**Directions for this task**
From the top of the records below down to the line containing "Drude ħω_p (rms average over x, y and z): 6.136", reproduce every line exactly.
[Input data]
First-principles data

lithium carbodiimide (space group I4/mmm, No. 139)
functional: DFT (PBE)
electron effective mass m*: 0.92 m_0

c-boron nitride, ε<sub>biax</sub> = -0.5% in the (001) plane
functional: GW (G0W0 from PBE)
theoretical energy band gap: 6.0 eV
experiment: unstrained BN (zincblende, F-43m): band gap 6.4 eV (300 K, indirect)

Zn2Pb (space group Fm-3m)
functional: DFT (LDA)
volume: 22 Å³ per atom

Ag<sub>2</sub>CuRu (space group P3m1, No. 156)
functional: DFT (r2SCAN)
average DOS within approximately ±0.2 eV of the Fermi level: 0.742 states/eV per atom
Fermi-surface average of v<sub>F</sub>: 4.300 10⁵ m/s
Drude ħω_p (rms average over x, y and z): 6.136 eV
bare in-plane plasma frequency ω<sub>p</sub>,ab: 6.513 eV
c-axis Drude plasma frequency: 5.303 eV
⟨ρλ⟩ (orientational average): 8.373 10⁻¹⁶ Ω m²

diamond cubic Si (space group Fd-3m), at 8 GPa
functional: PET-OMAD-S (machine-learned potential)
longitudinal sound velocity v<sub>l</sub> (polycrystalline): 8.653 km/s
shear sound speed (polycrystalline): 4.485 km/s
Debye temperature Θ<sub>D</sub> from the average sound velocity: 564.5 K
experiment: Si (Fd-3m) at ambient pressure: longitudinal speed of sound 8430 m/s, transverse speed of sound 5.4 km/s, Debye temperature 658 K (value at 0 K)

matlockite-type SrFBr
functional: HSE06@PBE
theoretical minimum direct band gap: 6.402 eV

magnesite (magnesium carbonate) (space group R-3c, No. 167)
functional: PBE+D3(BJ)
electron effective mass m*: 1.19 m_0

ordered Hf<sub>0.25</sub>Zr<sub>0.75</sub>NiSn (space group P-43m, No. 215)
functional: DFT (PBEsol)
crystal density: 8.664 g/cm3
mean nearest-neighbour (NN) spacing: 2.621 angstrom
unit-cell parameter a: 6.061 angstrom
mean interatomic distance between hafnium and its 4 nearest neighbouring atoms: 2.614 angstrom
mean interatomic distance between zirconium and its 4 nearest neighbouring atoms: 2.628 angstrom

rocksalt lead(II) selenide
functional: DFT (PBE)
polycrystalline Poisson's ratio ν (Hill average): 0.256
longitudinal sound velocity v<sub>l</sub> (polycrystalline): 3.249 km/s
shear sound speed (polycrystalline): 1.861 km/s
Debye temperature Θ<sub>D</sub> from the average sound velocity: 198.2 K
experiment: Poisson's ratio 0.291 (isotropic average of measured elastic constants), longitudinal speed of sound 3200 m/s (300 K, ultrasonic pulse-echo), transverse speed of sound 1760 m/s, or 1.76 km/s (NaCl type), Debye temperature 138 K (cubic, single crystal)

WMoCuAl<sub>5</sub> (space group P4/mmm, No. 123)
functional: DFT (r2SCAN)
bulk modulus B: 163 GPa

alpha-molybdenum diboride, at p = 20 GPa
functional: PET-OMAD-S (machine-learned potential)
remark: without LO-TO splitting
highest-frequency Γ mode without LO–TO splitting: 930 cm^-1

MgO (space group Fm-3m), +4.5% shear strain between [001] and [110]
functional: DFT (PBEsol)
polycrystalline Poisson's ratio ν (Hill average): 0.188
longitudinal sound velocity v<sub>l</sub> (polycrystalline): 9.515 km/s
shear sound speed (polycrystalline): 5.899 km/s
Debye temperature Θ<sub>D</sub> from the average sound velocity: 918.7 K
experiment: unstrained MgO (Fm-3m): Debye temperature 946 K (limit as T approaches 0 K); unstrained MgO (periclase, Fm-3m): longitudinal speed of sound 9.68 km/s, transverse speed of sound 6.01 km/s (298 K, isotropic average from elastic moduli); unstrained MgO (rock salt, Fm-3m): Poisson's ratio 0.185 (300 K, Hill average of single-crystal constants, ultrasonic pulse)

wurtzite magnesium selenide
functional: PET-OMat-S (machine-learned potential)
volume: 27 Å³ per atom

B2 RuGa, ε<sub>biax</sub> = +1% in the (110) plane
functional: DFT (LDA)
volume: 13 Å³ per atom
experiment: unstrained RuGa (Pm-3m): volume 13.64 Å³/atom (diffraction)

beta-lithium aluminide
functional: DFT (PBEsol)
average DOS within approximately ±0.2 eV of the Fermi level: 0.180 states/eV per atom
Fermi-surface average of v<sub>F</sub>: 5.512 10⁵ m/s
Drude ħω_p (rms average over x, y and z): 3.056 eV
⟨ρλ⟩ (orientational average): 30.49 10⁻¹⁶ Ω m²

KYO2 (space group R-3m)
functional: DFT (r2SCAN)
theoretical minimum direct band gap: 4.795 eV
[/Input data]
**Expected answer**
First-principles data

lithium carbodiimide (space group I4/mmm, No. 139)
functional: DFT (PBE)
electron effective mass m*: 0.92 m_0

c-boron nitride, ε<sub>biax</sub> = -0.5% in the (001) plane
functional: GW (G0W0 from PBE)
theoretical energy band gap: 6.0 eV
experiment: unstrained BN (zincblende, F-43m): band gap 6.4 eV (300 K, indirect)

Zn2Pb (space group Fm-3m)
functional: DFT (LDA)
volume: 22 Å³ per atom

Ag<sub>2</sub>CuRu (space group P3m1, No. 156)
functional: DFT (r2SCAN)
average DOS within approximately ±0.2 eV of the Fermi level: 0.742 states/eV per atom
Fermi-surface average of v<sub>F</sub>: 4.300 10⁵ m/s
Drude ħω_p (rms average over x, y and z): 6.136 eV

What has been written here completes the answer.